Instruments | Transverse Flutes Around the World | Woodwind
Transverse flutes worldwide, though they vary cosmetically and in size, have few variations on a common design: a parallel-bored tube with blowing aperture and a row of finger holes on the front (and occasionally a thumb hole). Most are made from locally available tubular materials, particularly bamboo.
End-blowing means that, in a bamboo or reed flute, the size of aperture across which the player blows tends to vary with the bore of the particular piece of raw material. Stopping up the end and making a new blowing hole in the side of the flute allows the maker to control the aperture’s size and shape.
In north India the name bansuri, derived from the word bas, meaning ‘bamboo’, applies to both transverse and duct flutes. The transverse flute, usually eight-holed, used in the Carnatic music of southern India is called a venu.

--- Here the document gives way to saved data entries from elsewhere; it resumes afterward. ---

Learned estimates of DFT results for possibly hypothetical materials (not simulated directly)

Antisite Sn on the O sublattice in Sn₂GeO₆ [C2, no. 5] (in the growth that favours it most) was studied in ML-r²SCAN+rVV10 with HSE06 band edges (remark: further charges may be stable), where its formation energy with the Fermi level at midgap equals 1.41 eV.
Within ML-r²SCAN with HSE06 band edges, U vacancy in LiPaUO6 [P321] (in the growth that favours it most) (remark: further charges may be stable) is found to have a formation energy with the Fermi level at midgap of 6.73 eV.
Within ML-r²SCAN+rVV10 with HSE06 band edges, an O dopant on an As site in KSr₂Ca₄ZnAs₅ [Cmc2₁, no. 36] (in the growth that favours it most) (remark: further charges may be stable) is found to have a formation energy with the Fermi level at midgap of 1.62 eV.
Antisite Ba on the S sublattice in barium lutetium sulfide BaLu₂S₄ [Pnma, no. 62] (in the growth that favours it most) was studied in ML-r²SCAN+rVV10 with HSE06 band edges (remark: further charges may be stable), where its formation energy with the Fermi level at midgap equals 2.41 eV.
Within ML-r²SCAN with HSE06 band edges, Ag on Zn's site in Ag2ZnGeS4 [I-42m] (in the growth that favours it most) (remark: further charges may be stable) is found to have a formation energy with the Fermi level at midgap of 0.02 eV.
Within ML-r²SCAN with HSE06 band edges, interstitial Ir in iridium molybdenum oxide Ir₂Mo₃O₁₂ [Pbcn, no. 60] (in the growth that favours it most) (remark: further charges may be stable) is found to have a formation energy with the Fermi level at midgap of 4.36 eV.
Within ML-r²SCAN with HSE06 band edges, antisite P on the Cd sublattice in K₁₂CdSnSb₄P₂ [R3̄m, no. 166] (in the growth that favours it most) (remark: further charges may be stable) is found to have a formation energy with the Fermi level at midgap of 0.77 eV.
Within ML-r²SCAN with HSE06 band edges, a Cl dopant on an O site in SrTeO₄ [Pbcn, no. 60] (in the growth that favours it most) (remark: further charges may be stable) is found to have a formation energy with the Fermi level at midgap of 1.21 eV.
A F dopant on an O site in tungsten oxide WO₃ [P1̄, no. 2] (in the growth that favours it most) was studied in ML-r²SCAN with HSE06 band edges (remark: further charges may be stable), where its formation energy with the Fermi level at midgap equals -1.41 eV.
Li on Zn's site in Zn8Se7O [F-43m] was studied in an ML model of the study of a defect (r²SCAN, against HSE06's band edges, with one trapped carrier's self-interaction removed) (remark: further charges may be stable), where its energy of formation of the defect with the Fermi energy at the gap centre, in the growth limit that favours it equals 0.28 eV.
Within ML-r²SCAN with HSE06 band edges, Li on Hg's site in Hg2Si2SbN3 [C2] (in the growth that favours it most) (remark: further charges may be stable) is found to have a formation energy with the Fermi level at midgap of 0.80 eV.
Interstitial Na in Ge3SiO8 [P3221] was studied in an ML model of the study of a defect (r²SCAN, against HSE06's band edges, with one trapped carrier's self-interaction removed) (remark: further charges may be stable), where its energy of formation of the defect with the Fermi energy at the gap centre, in the growth limit that favours it equals -0.52 eV.
Within an ML model of the study of a defect (r²SCAN, against HSE06's band edges), a Cu-site vacancy in copper tantalum sulfide CuTaS₃ [Pnma, no. 62] (remark: further charges may be stable) is found to have an energy of formation of the defect with the Fermi energy at the gap centre, in the growth limit that favours it of 0.75 eV.
A Li dopant on a Ca site in rubidium calcium uranium selenide Rb₂CaUSe₄ [P2/m, no. 10] (in the growth that favours it most) was studied in ML-r²SCAN with HSE06 band edges (remark: further charges may be stable), where its formation energy with the Fermi level at midgap equals 0.22 eV.
Br in an interstitial position in cadmium telluride CdTe [P6₃mc, no. 186] was studied in an ML model of the study of a defect (r²SCAN, against HSE06's band edges) (remark: further charges may be stable), where its energy of formation of the defect with the Fermi energy at the gap centre, in the growth limit that favours it equals 1.80 eV.
A K dopant on a Ba site in barium fluoride BaF₂ [Pnma, no. 62] (in the growth that favours it most) was studied in ML-r²SCAN with HSE06 band edges (remark: further charges may be stable), where its formation energy with the Fermi level at midgap equals -2.17 eV.
Within an ML model of the study of a defect (r²SCAN, against HSE06's band edges), Co in an interstitial position in MgHgSi₂As₄ [I4̄, no. 82] (remark: further charges may be stable) is found to have an energy of formation of the defect with the Fermi energy at the gap centre, in the growth limit that favours it of 2.56 eV.
Within ML-r²SCAN with HSE06 band edges, La on Cd's site in Cu2CdGeSe4 [I-42m] (in the growth that favours it most) (remark: further charges may be stable) is found to have a formation energy with the Fermi level at midgap of 1.39 eV.
A S-site vacancy in ordered Au₂Se₀.₂₅S₀.₇₅ [P2/m, no. 10] (in the growth that favours it most) was studied in ML-r²SCAN with HSE06 band edges (remark: further charges may be stable), where its formation energy with the Fermi level at midgap equals 1.28 eV.
Within an ML model of the study of a defect (r²SCAN+rVV10, against HSE06's band edges, with one trapped carrier's self-interaction removed), a Eu dopant on a Cd site in ordered CdSe₀.₈S₀.₂ [P3m1, no. 156] (remark: further charges may be stable) is found to have an energy of formation of the defect with the Fermi energy at the gap centre, in the growth limit that favours it of 1.06 eV.
Within ML-r²SCAN+rVV10 with HSE06 band edges, a P-site vacancy in strontium gallium phosphide Sr₃Ga₂P₄ [P4̄3n, no. 218] (in the growth that favours it most) (remark: further charges may be stable) is found to have a formation energy with the Fermi level at midgap of 1.74 eV.
A La dopant on a Ca site in calcium copper arsenide CaCuAs [P6₃/mmc, no. 194] (in the growth that favours it most) was studied in ML-r²SCAN with HSE06 band edges (remark: further charges may be stable), where its formation energy with the Fermi level at midgap equals 0.88 eV.
Within an ML model of the study of a defect (r²SCAN+rVV10, against HSE06's band edges), interstitial H in Pr3Si2O7Cl3 [P21] (remark: further charges may be stable) is found to have an energy of formation of the defect with the Fermi energy at the gap centre, in the growth limit that favours it of 1.23 eV.
Interstitial Sc in gallium scandium oxide GaScO₃ [R32, no. 155] (in the growth that favours it most) was studied in ML-r²SCAN with HSE06 band edges (remark: further charges may be stable), where its formation energy with the Fermi level at midgap equals 2.84 eV.
Ge on P's site in PTe [Pbcn] was studied in an ML model of the study of a defect (r²SCAN+rVV10, against HSE06's band edges) (remark: further charges may be stable), where its energy of formation of the defect with the Fermi energy at the gap centre, in the growth limit that favours it equals 0.44 eV.
A P dopant on a S site in calcium lead sulfide Ca₃PbS₄ [P2₁/m, no. 11] was studied in an ML model of the study of a defect (r²SCAN, against HSE06's band edges, with one trapped carrier's self-interaction removed) (remark: further charges may be stable), where its energy of formation of the defect with the Fermi energy at the gap centre, in the growth limit that favours it equals 0.62 eV.
Within ML-r²SCAN with HSE06 band edges, In on Si's site in HfSiO4 [I41/amd] (in the growth that favours it most) (remark: further charges may be stable) is found to have a formation energy with the Fermi level at midgap of 1.48 eV.
Interstitial Te in LiAlSiTe₄ [I4̄, no. 82] (in the growth that favours it most) was studied in ML-r²SCAN+rVV10 with HSE06 band edges (remark: further charges may be stable), where its formation energy with the Fermi level at midgap equals 1.58 eV.
Ti on Al's site in Ru3Al2Si3 [P-1] (in the growth that favours it most) was studied in ML-r²SCAN with HSE06 band edges (remark: further charges may be stable), where its formation energy with the Fermi level at midgap equals 1.24 eV.
H in an interstitial position in barium scandium antimonide Ba₃ScSb₃ [P2₁/c, no. 14] was studied in an ML model of the study of a defect (r²SCAN+rVV10, against HSE06's band edges) (remark: further charges may be stable), where its energy of formation of the defect with the Fermi energy at the gap centre, in the growth limit that favours it equals 0.97 eV.
Se vacancy in K2NaB9Se15 [Cc] (in the growth that favours it most) was studied in ML-r²SCAN+rVV10 with HSE06 band edges (remark: further charges may be stable), where its formation energy with the Fermi level at midgap equals 2.42 eV.
Within ML-r²SCAN with HSE06 band edges, Al on Ga's site in GaAl3As4 [P-43m] (in the growth that favours it most) (remark: further charges may be stable) is found to have a formation energy with the Fermi level at midgap of -0.06 eV.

Neural-network predictions for known or invented materials

- LiYTh2N4 [#63]: ML-r²SCAN + SOC conduction band spin splitting parameter αc 0.000 eV Å
- K3Ag(SSiN)4 [#14]: ML-r²SCAN + SOC conduction band spin splitting parameter αc 0.000 eV Å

# Learned estimates of DFT results for possibly hypothetical materials (not first-principles results)

- strontium sulphite (SrSO3) in P2_1/c, #14: ML-r2SCAN shifted to the HSE06 gap long-wavelength refractive-index anisotropy 0.08
- CaLaO2Br in Cmcm: ML-r2SCAN shifted to the HSE06 gap long-wavelength refractive-index anisotropy 0.07
- ZnInS5N3 in P3, #143: ML-r2SCAN+rVV10 shifted to the HSE06 gap long-wavelength refractive-index anisotropy 0.3
- BaSn2Te3 in C2/c, #15: ML-r2SCAN+rVV10 shifted to the HSE06 gap long-wavelength refractive-index anisotropy 0.6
Estimates, from a fitted model

Columns: ML-estimated high-frequency dielectric constant; ML-estimated band-gap energy [electronvolts]; ML-estimated thermal conductivity [W/(cm K)]; ML-estimated polycrystalline bulk modulus [GPa]
SnCl4 (tin chloride) [C2/c, no. 15]: 2.92, 4.61, 0.0118, 8.1
TlHoSe2 (thallium holmium selenide): 7.8, 1.50, 0.0110, 42.8
Al0.63In0.37N (aluminum indium nitride): 4.81, 3.35, 0.212, 174
MnP2 (manganese phosphide): 18.1, 0.38, 0.136, 137
Mg0.87Zn0.13O (magnesium zinc oxide): 3.12, 6.56, 0.092, 159
K3Ru2Br9 (potassium ruthenium bromide): 4.33, 1.58, 0.0067, 15.3
ZnN (zinc nitride): 7.7, 1.60, 0.082, 134
KFeAg3Cl6 (potassium iron silver chloride): 3.56, 2.67, 0.00451, 25.6
Ti2AuBr7 (titanium gold bromide): 4.65, 1.63, 0.0068, 12.2
Nb3IO7: 5.4, 2.17, 0.0242, 80
GaH12Zr3N: 5.7, 2.77, 0.0360, 67
Tm2Te3: 9.3, 1.09, 0.0153, 40.6
SrCl1.5F0.5 [Fm-3m, no. 225]: 2.77, 7.74, 0.0179, 43.8
LaAs0.282N0.658 [Fm-3m, no. 225]: 12.1, 0.66, 0.0247, 96
intermetallic Ca2.67Er1.33Bi3: 13.1, 0.18, 0.0151, 44.5
GeP2S6: 5.2, 2.78, 0.0284, 14.3
As0.08P0.92: 10.1, 0.46, 0.086, 26.3
La3Te3N: 8.0, 1.42, 0.0128, 40.7
FeLi0.03Ag0.97O2: 6.7, 1.87, 0.0447, 141
Cs6GaAs3 (cesium gallium arsenide): 6.8, 0.78, 0.00463, 18.0
La12Sr2Mg2O22 (lanthanum strontium magnesium oxide): 4.28, 5.08, 0.0189, 122
AlGa2N3 (aluminum gallium nitride): 4.73, 4.11, 0.327, 203
Hg3Se2Cl0.6H1.4: 6.8, 1.96, 0.00377, 25.3
Na2K4Ge6O15 [C2/c]: 2.57, 4.80, 0.0197, 48.2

Estimates, from a fitted model

For each compound: ML-estimated Debye temperature θ_D [K]; ML-estimated heat of formation [eV/atom]
Li1.4Mg4.6, 410 -0.06
B2 N1 Ni2 Tb1, 460 -0.78
Tl0.8Pb0.2, 81 -0.02
CaInGa, 290 -0.44
Ba4 O1 Rh2, 130 -0.93
Si1 Ta1, 410 -0.51
Ba7 In4 Ni2 P10, 250 -0.93
Ga2 Mg1 Ni1 (space group Fm-3m, No. 225), 340 -0.37
Fe0.86Ga0.14, 400 -0.08
Co2 Pd1, 390 -0.02
Al4 Ho1 Tl1, 300 -0.29
Cu13 Zr1, 330 -0.04
Nb1 O3 Ti3, 560 -2.38
Zr0.1Ta0.9, 250 -0.04
W0.2Mo0.8B4.2, 900 -0.28
C2 Lu1 Pt1, 350 -0.45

In China, most transverse flutes, named dizi, have an extra hole between the blowing aperture and the equal-sized finger holes (usually six); this is covered with a piece of thin paper-like membrane peeled from the inner surface of bamboo. Carefully adjusted, this dimo resonates with the blown note to create a mirliton effect similar to that of a kazoo or comb and tissue paper. The Japanese shinteki, Okinawan fanso and Korean taegum have a similar device. These days many dizis are fitted with a metal tuning slide, but they are made so accurately, and bamboo is so temperature-stable, that it is rarely necessary to adjust it.